Sains Malaysiana
52(2)(2023): 533-545
http://doi.org/10.17576/jsm-2023-5202-16
Batch
and Continuous Flow Treatment Studies of Trichloroethylene Contaminated in
Water by Silver and Cerium Doped Zinc Oxide Adsorption
and Photocatalysis
(Kajian Rawatan Kumpulan dan Aliran Berterusan
Trikloroetilena Tercemar dalam Air oleh Perak dan Cerium Terdop Zink Oksida
Penjerapan dan Fotopemangkinan)
SARTTRAWUT TULAPHOL1,5, NURAK GRISDANURAK2.3,
FRANKLIN ANARIBA4, CHANTRA TONGCUMPOU5 & PUMMARIN KHAMDAHSAG5,*
1Sustainable Polymer & Innovative Composite
Materials Research Group, Department of Chemistry, Faculty of Science, King
Mongkut’s University of Technology,
Thonburi, Bangkok 10140, Thailand
2Department of Chemical Engineering, Faculty of
Engineering, Thammasat School of Engineering, Thammasat University, Pathumthani
12120, Thailand
3Center of Excellence in Environmental Catalysis and
Adsorption, Thammasat University, Pathumthani 12120, Thailand
4Engineering Product Development (EPD), Singapore
University of Technology and Design, 487372, Singapore
5Environmental Research Institute, Chulalongkorn
University, Bangkok 10330, Thailand
Diserahkan:
30 Jun 2022/Diterima: 5 Disember 2022
Abstract
The development of photocatalytic treatment in continuous flow systems to
be more practical is challenging.

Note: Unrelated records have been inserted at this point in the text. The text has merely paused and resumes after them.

Simulation summary

When monoclinic MoSeTe (C2/m) is calculated with rev-vdW-DF2, the formation energy is -0.44 eV per atom.
We ran rVV10 on InGaMgO4 (R3m) (remark: doubtful: it includes the strain energy of another functional's geometry) and found that its formation energy is -2.17 eV per atom.
We ran DFT (LDA) on orthorhombic KMg$_{3}$CdP$_{3}$ (Pmm2) (remark: doubtful: it includes the strain energy of another functional's geometry) and found that its formation energy is -0.54 eV per atom.
We ran r²SCAN+rVV10 on Cr7Ge (Pm-3) and found that its formation energy is 0.25 eV per atom.
We ran MACE-MPA-0 (machine-learned potential) on rhombohedral Sr$_{2}$IrGe (R3m) and found that its formation energy is -0.49 eV per atom.
When orthorhombic Zn$_{2}$HgSSe$_{2}$ (Cmc2$_{1}$) is calculated with DFT-PBEsol, the formation energy is -0.52 eV per atom.
When trigonal TiZr$_{6}$Bi (P3) is calculated with r²SCAN+D3(BJ)-ATM, the formation energy is -0.14 eV per atom.
When Sr3ScPt4 (P4/mmm) is calculated with DFT-r2SCAN, the formation energy is -0.91 eV per atom.
When PrVO3 (Pm-3m) is calculated with DFT-PBEsol, the formation energy is -2.96 eV per atom.
When monoclinic BaPd$_{2}$Te$_{4}$ (P2$_{1}$/m) is calculated with DFT-PBEsol, the formation energy is -0.68 eV per atom.
We ran BEEF-vdW on rhombohedral Y$_{3}$Ru$_{4}$Sb (R$\bar{3}$m) and found that its formation energy is -0.37 eV per atom.
We ran DFT (LDA) on rhombohedral Sc$_{4}$IrCu$_{2}$Zn (R$\bar{3}$m) (remark: doubtful: it includes the strain energy of another functional's geometry) and found that its formation energy is -0.49 eV per atom.
We ran DFT-HSE06 on trigonal K$_{2}$PbMnV$_{2}$O$_{8}$ (P$\bar{3}$m1) and found that its formation energy is -2.20 eV per atom.
When tetragonal W$_{2}$RuPt (P4/mmm) is calculated with DFT (LDA), the formation energy is -0.19 eV per atom.
We ran DFT-r2SCAN on orthorhombic AgAu$_{4}$InSn$_{2}$ (Pmm2) (remark: doubtful: it relaxed to a cell whose proportions differ from the given one's by over 8%) and found that its formation energy is -0.01 eV per atom.
When orthorhombic Nb$_{3}$Ru$_{5}$Ir$_{4}$ (Pmmm) is calculated with MACE-MPA-0 (machine-learned potential), the formation energy is -0.37 eV per atom.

This research aimed to study batch and
continuous flow treatment of trichloroethylene (TCE) contaminated in water by
silver and cerium doped zinc oxide (0.005Ag-0.005Ce-ZnO) visible light driven
photocatalyst. This catalyst was selected to represent the green route
synthesis with simplicity and ease of upscaling. The 0.005Ag-0.005Ce-ZnO powder
was synthesized using sticky rice flour as a template. Mechanical coating of
the 0.005Ag-0.005Ce-ZnO powder on activated alumina (Al2O3) beads was done to improve the
appropriate packing in the fixed bed columns. Characterization of
0.005Ag-0.005Ce-ZnO showed a higher response to visible light and smaller
crystallite size compared to zinc oxide synthesized with the same method. Using
sticky rice starch as a template increased the uniform distribution of the
elements. The photocatalytic batch test over 0.005Ag-0.005Ce-ZnO powder, 0.30
g/100 mL, could remove TCE up to 80% in 180 min. The decrease of TCE via
photocatalysis compared to volatilization, adsorption, and photolysis presented
the predominance of photocatalysis. Langmuir-Hinshelwood kinetics described
that the decrease of TCE more depended on the reaction than adsorption. In
addition, the TCE degradation steadily remained at 80-90% along the run of
0.005Ag-0.005Ce-ZnO@Al2O3 photocatalysis under visible light from both warm white lamps and
sunlight in the continuous flow system. Besides photocatalysis, TCE adsorption
on 0.005Ag-0.005Ce-ZnO@Al2O3 packed in the columns showed
significant results. Our findings presented the possibility of applying the
photocatalytic continuous flow system to remove TCE in industrial wastewater.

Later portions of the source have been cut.